In their statement, these student groups note several important points about the IHRA resolution, including that Kenneth Stern, the primary author of the IHRA’s definition, has in fact argued against its adoption by universities on the grounds that it “not only harms academic
freedom but will also harm the interests of Jewish students and faculties,” particularly those who may be attacked as being antisemitic for being opposed to Zionism and Israel. They also cite several instances in which the IHRA definition has been used against groups advocating for Palestinian rights and against the violent imperialism of the Israeli state.
The potential consequences for this definition’s usage at CUNY were revealed the very day the counter-resolution was presented at a USS meeting. A statement issued the following day by the CUNY Jewish Law Students Association explains:
During [yesterday’s USS Steering Meeting], the proponents of the IHRA resolution targeted Jewish students on the basis of their Jewishness and attempted to marginalize other students using racially tinged language. They referred to us as a “cabal” of students, questioned our Jewishness, and dismissed us as “fringe.” They repeatedly erased us from the authorship of the Jewish Law Student Association (JLSA)/Students for Justice in Palestine (SJP) resolution by referring to the resolution as if it were solely written by SJP, as if we did not co-sponsor and co-author our own resolution, as if we did not exist, and as if we were not truly Jewish — all the while claiming to represent Jewish students.

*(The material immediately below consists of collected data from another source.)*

Relaxed structures: I4/mmm Nd2O2Te(103) on P21/m HfS3(001)

3 cells of Nd2O2Te(103) on 6 of HfS3(001), with [33-1] along [010]; the film is strained by +2.7% and −0.4% in the plane and −0.6% along its normal. The learned potential PET-MAD placed the film on the substrate, for up to three pairs of terminations. DFT then relaxed up to 6 Å on each side of the interface, with the rest of the substrate held and the rest of the film rigid, and the same atoms of each slab alone.

The interface (36 Hf, 42 Nd, 42 O, 108 S and 21 Te atoms), relaxed in r2SCAN+rVV10:
249
Lattice="-10.7726 0 0 -3.5909 -10.1914 0 0 0 60.48" pbc="T T F"
S -13.471 -8.275 7.521
S -9.88 -8.275 7.521
S -6.289 -8.275 7.521
S -9.873 -5.255 7.511
S -6.282 -5.255 7.511
S -2.692 -5.255 7.511
S -9.88 -3.179 7.521
S -6.289 -3.179 7.521
S -2.698 -3.179 7.521
S -9.873 -0.159 7.511
S -6.282 -0.159 7.511
S -2.692 -0.159 7.511
Hf -11.672 -9.314 9.07
Hf -8.081 -9.314 9.07
Hf -4.49 -9.314 9.07
Hf -11.672 -4.219 9.07
Hf -8.081 -4.219 9.07
Hf -4.49 -4.219 9.07
S -11.671 -6.766 9.971
S -8.081 -6.766 9.971
S -4.49 -6.766 9.971
S -8.081 -1.671 9.971
S -4.49 -1.671 9.971
S -0.899 -1.671 9.971
S -13.467 -9.317 10.918
S -9.876 -9.317 10.918
S -6.285 -9.317 10.918
S -9.876 -4.221 10.918
S -6.285 -4.221 10.918
S -2.694 -4.221 10.918
Hf -9.875 -6.768 11.815
Hf -6.284 -6.768 11.815
Hf -2.693 -6.768 11.815
Hf -9.875 -1.672 11.815
Hf -6.284 -1.672 11.815
Hf -2.693 -1.672 11.815
S -11.67 -7.812 13.361
S -8.079 -7.812 13.361
S -4.489 -7.812 13.361
S -11.67 -5.739 13.376
S -8.079 -5.739 13.376
S -4.489 -5.739 13.376
S -11.67 -2.716 13.361
S -8.079 -2.716 13.361
S -4.489 -2.716 13.361
S -8.079 -0.643 13.376
S -4.489 -0.643 13.376
S -0.898 -0.643 13.376
S -13.466 -9.167 16.418
S -9.875 -9.167 16.418
S -6.284 -9.167 16.418
S -9.875 -7.094 16.434
S -6.284 -7.094 16.434
S -2.693 -7.094 16.434
S -9.875 -4.071 16.418
S -6.284 -4.071 16.418
S -2.693 -4.071 16.418
S -9.875 -1.998 16.434
S -6.284 -1.998 16.434
S -2.693 -1.998 16.434
Hf -11.67 -8.138 17.979
Hf -8.079 -8.138 17.979
Hf -4.489 -8.138 17.979
Hf -11.67 -3.042 17.979
Hf -8.079 -3.042 17.979
Hf -4.489 -3.042 17.979
S -11.67 -5.589 18.881
S -8.079 -5.589 18.881
S -4.489 -5.589 18.881
S -8.079 -0.493 18.881
S -4.489 -0.493 18.881
S -0.898 -0.493 18.881
S -13.466 -8.138 19.832
S -9.875 -8.138 19.832
S -6.284 -8.138 19.832
S -9.875 -3.043 19.832
S -6.284 -3.043 19.832
S -2.693 -3.043 19.832
Hf -9.875 -5.589 20.734
Hf -6.284 -5.589 20.734
Hf -2.693 -5.589 20.734
Hf -9.875 -0.494 20.734
Hf -6.284 -0.494 20.734
Hf -2.693 -0.494 20.734
S -11.67 -9.656 22.295
S -8.079 -9.656 22.295
S -4.489 -9.656 22.295
S -11.67 -6.633 22.279
S -8.079 -6.633 22.279
S -4.489 -6.633 22.279
S -11.67 -4.561 22.295
S -8.079 -4.561 22.295
S -4.489 -4.561 22.295
S -8.079 -1.538 22.279
S -4.489 -1.538 22.279
S -0.898 -1.538 22.279
S -13.466 -7.988 25.337
S -9.875 -7.988 25.337
S -6.284 -7.988 25.337
S -9.875 -2.892 25.337
S -6.284 -2.892 25.337
S -2.693 -2.892 25.337
S -9.875 -5.915 25.352
S -6.284 -5.915 25.352
S -2.693 -5.915 25.352
S -9.875 -0.819 25.352
S -6.284 -0.819 25.352
S -2.693 -0.819 25.352
Hf -11.67 -6.959 26.898
Hf -8.079 -6.959 26.898
Hf -4.489 -6.959 26.898
Hf -8.079 -1.863 26.898
Hf -4.489 -1.863 26.898
Hf -0.898 -1.863 26.898
S -11.673 -9.519 27.802
S -8.082 -9.492 27.795
S -4.483 -9.505 27.788
S -11.675 -4.414 27.82
S -8.078 -4.422 27.795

Even worse, they degraded our Palestinian classmates and baselessly accused them of anti-Semitism in a racist effort to silence them; the mere presence of Palestinian students and members of SJP at the meeting was enough for supporters of IHRA to accuse them of antisemitism.
The CUNY Jewish Law Students Association also wrote an open letter to the CUNY community explaining the debate in the student senate and linking readers to each of the relevant documents. Since their letter was originally issued, 21 other CUNY organizations, 14 non-CUNY organizations, several hundred students and allied faculty and staff members from across 22 CUNY colleges, and many individual allies from non-CUNY institutions have signed on to the letter in support of the JLSA.
To be anti-Zionist is not the same as being antisemitic, and many Jews around the world reject not only the oppression of Palestinians at the hands of the Israeli government (and heavily supported by the United States) but also the existence of the Israeli state itself, which has been in the process of violently displacing Palestinians from their land for nearly a century.
Antisemitism, like all forms of bigotry, is serious and ought to be rejected in all of its forms. However, fighting antisemitism should not come at the expense of justice for the Palestinian people. None of us are free until all of us are free.